We used a news agency for our launch and for the creation of all our documentation.


No self-censorship. A lot of journalists complain about the number of press releases they receive, I am not one of them. My philosophy is try to put yourself in the journalist shoes, it is question of respect and efficiency. I will never complain that I receive too much information, but PRs must bare in mind that as a journalist I go beyond the press release to question and challenge the information received.

What information/input from PRs is most useful to you?
I think journalism is all about applied curiosity. Information received can lead to a reflection on other subjects or issues so PRs should not be shy.

Do you have any advice for PRs?
Yes, two. Please endeavour to concentrate on the added value of the PR and journalist relationship: create online tools gathering useful information (tariffs, visual etc. )and focus on relevant requests.

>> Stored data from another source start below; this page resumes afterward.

Rough figures, taken from calculations and perturbed at random

wurtzite AlN (P63mc), nearest-neighbour configuration of one Zr atom in place of a host Al atom and one Zn atom in place of a host Al atom | approximate HSE06 (remark: at or just beyond a band edge in HSE06) | transition level above valence band (-1/-2) 5.8 eV
zircon, ZrSiO4, interstitial H paired with the H_i defect at nearest-neighbour distance | approximate HSE06 | ε(0/-2) − E_V 5.63 eV
α-GaN, complex of an interstitial H atom and substitutional Fe on the Ga site at nearest-neighbour separation | approximate HSE06 | transition level above valence band (+1/0) 1.66 eV
MgO (Fm-3m), vacancy left by a missing Mg atom and the F-on-O substitution side by side | approximate HSE06 | +2/+1 charge-state transition energy above the VBM 0.64 eV
β-Si3N4 (P63/m), C_Si substitution next to a vacancy on the N site | approximate HSE06 (remark: C_Si–v_N can rearrange into a lower defect) | +3/+1 level, VBM-referenced 0.38 eV
monoclinic HfO2, nearest-neighbour pair of Sn occupying one Hf site and a single N interstitial | approximate HSE06 | transition level above valence band (+1/0) 2.3 eV
cubic Sc2O3, vacant scandium site | approximate HSE06 (remark: the host may rearrange around v_Sc(+2); the host may rearrange around v_Sc(+1); a lower state of v_Sc(+2) may be missing) | +2/+1 thermodynamic level (from VBM) 1.04 eV
bulk 2H-WSe2, nearest-neighbour pair of the V_W defect and Mo at a site normally held by W | approximate HSE06 | position of the 0/-1 level above the VBM 0.3 eV
monoclinic ZrO2, interstitial H beside Cl on the O site | approximate HSE06 | location of ε(+2/0) above the valence band edge 3.96 eV
hexagonal La2O3 (P-3m1), N_O substitutional defect and Al substituting for La on neighbouring sites | approximate HSE06 (remark: Al_La–N_O(+5) may not be converged) | E(+5/+4) − E_VBM 1.23 eV
orthorhombic Si2N2O, missing N atom | approximate HSE06 (remark: v_N(+3) can rearrange into a lower defect; v_N can rearrange into a lower defect) | transition level for +3/+1 relative to the VBM 0.36 eV
quartz-type GeO2, Ge vacancy beside a Si_Ge substitution | approximate HSE06 (remark: Si_Ge–v_Ge(0) has rearranged away from the named sites; the host may rearrange around Si_Ge–v_Ge(0); the host may rearrange around Si_Ge–v_Ge(-2); Si_Ge–v_Ge can rearrange into a lower defect) | transition level for 0/-2 relative to the VBM 3.94 eV
rhombohedral LaAlO3, 1NN complex of the Mg_Al substitutional defect with the V_Al defect | approximate HSE06 (remark: the host may rearrange around Mg_Al–v_Al(0)) | (0/-2) level measured from the valence band maximum 0.88 eV
zinc-blende ZnTe, Al on Zn's site next to interstitial H | approximate HSE06 | transition level above valence band (+2/0) 0.47 eV
hafnon, HfSiO4, single N atom replacing O next to Ti substituting for Hf | approximate HSE06 | transition level above valence band (-1/-2) 5.11 eV
θ-Al2O3, nitrogen on the oxygen site paired with silicon at an aluminum site | approximate HSE06 | energy of the +2/+1 transition above the valence band top 0.28 eV
Hf0.5Zr0.5O2 in hafnia's polar orthorhombic form, with Hf and Zr in alternate (001) planes, Ta substituting for Hf beside La substituting for Hf | approximate HSE06 | transition level above valence band (-1/-2) 5.11 eV
cubic GaAs, single As vacancy with substitutional Sn on the Ga site as its nearest neighbour | approximate HSE06 (remark: Sn_Ga–v_As can rearrange into a lower defect) | +2/0 level, VBM-referenced 0.13 eV
fluorite CaF2, oxygen replacing a fluorine atom | approximate HSE06 (remark: the host may rearrange around O_F(+1)) | E(+1/0) − E_VBM 2.06 eV
SiGe, ordered as zinc blende (the real alloy is random), complex of B on the Si site and a missing Si atom | approximate HSE06 (remark: B_Si–v_Si(-3) can rearrange into a lower defect; B_Si–v_Si can rearrange into a lower defect) | -2/-3 thermodynamic level (from VBM) 0.9 eV
silicon, nearest-neighbour pair of interstitial Na and substitutional C on the Si site | approximate HSE06 (remark: the host may rearrange around C_Si–Na_i(-1)) | +1/-1 ionization level above the VBM 1.18 eV
C (Fd-3m), As at a site normally held by C and a single Al atom replacing C on neighbouring sites | approximate HSE06 | ε(+2/+1) − E_V 0.67 eV
anatase TiO2, Mg_Ti substitution | approximate HSE06 (remark: the host may rearrange around Mg_Ti(+1)) | transition level above valence band (+1/0) 0.79 eV
cubic Y2O3 (Ia-3), Zn at an Y site | approximate HSE06 (remark: some electrons of Zn_Y(-3) may be the host's own) | -1/-3 charge-state transition energy above the VBM 5.14 eV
Surrogate-model predictions

Within surrogate r2SCAN+rVV10, P63/mmc Be(10-11) on Fd-3m Ge(110) (remark: this method failed a lab check: work of separation) is found to have a work of separation of 2.04 J/m². Within surrogate r2SCAN+rVV10, Zr (0001) (P63/mmc) deposited on SrPo (100) (Fm-3m) (remark: this method failed a lab check: work of separation) is found to have a work of separation of 1.27 J/m². Within surrogate r2SCAN+rVV10, Sr (0001) (P63/mmc) deposited on SrZnF4 (112) (I41/a) (remark: this method failed a lab check: work of separation) is found to have a work of separation of 1.54 J/m². Within surrogate r2SCAN+rVV10, Co2FeSi (100) (Fm-3m) deposited on RuAs2 (101) (Pnnm) (remark: this method failed a lab check: work of separation) is found to have a work of separation of 3.19 J/m².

Surrogate-model predictions

With ML-predicted HSE06, we obtain for the P_O substitutional defect and substitutional Ta on the Hf site on neighbouring sites in HfZrO4 [Pc] (an ordered alloy) (remark: shallow levels aren't counted) a transition level above valence band (+2/0) of 2.4 eV.
With ML-predicted r2SCAN, we obtain for interstitial C in the +2 charge state in HfO2 [Pca21] (polar orthorhombic) a migration barrier of 1.06 eV.
Calculations on tellurium at a germanium site next to a germanium vacancy in diamond-cubic Ge [Fd-3m] with ML-estimated HSE06 yield a binding energy (positive if they attract) (Fermi level at mid-gap) of 2.21 eV.
Calculations on Zr on Al's site next to interstitial Li in zinc-blende AlAs [F-43m] with estimated HSE06 yield a binding energy of the pair in charge state +1 of 0.2 eV.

Is it useful to contact journalists just to know whether or not they have received your press releases? This will only push journalists to be constantly on voicemail, thus shutting PRs out.

About you:


What do you do in the news agency?
I am editor in chief, responsible for the whole orchestra.
I overlook how the agency work, manage the team, set up all the procedures enabling all to their job the best they can.

What interests you most about your job?
Designing! Taking an idea to transform it into a concept, theorising and challenging the facts. It's all about imagining a world network of contributors and media outlets gathered in one place the Internet.

Tell us more about your professional curriculum?
In two words, write and manage. I am a pure academic product. I first studied Political Science (and dedicated my thesis to Ouest-France). I went on to study law and print management. I am from Rennes and worked for Ouest-France when I was a student, then moved to Provence to carry on with my journalistic career.

I have spent the last ten years as deputy managing editor and editor in chief of various magazines specialised in business start-up, internet, hi-tech, interior design, car, etc. My main task: create a reading universe around a shared interest.

Dead or alive who would you love to interview?
First of all, Pierre Desproges because his quill has always hypnotized me. I would have loved to ask him to define "writer".

Alive, it would be Odon Vallet, just to understand, how in this current society, this man has donated his fortune to create a foundation entirely dedicated to education.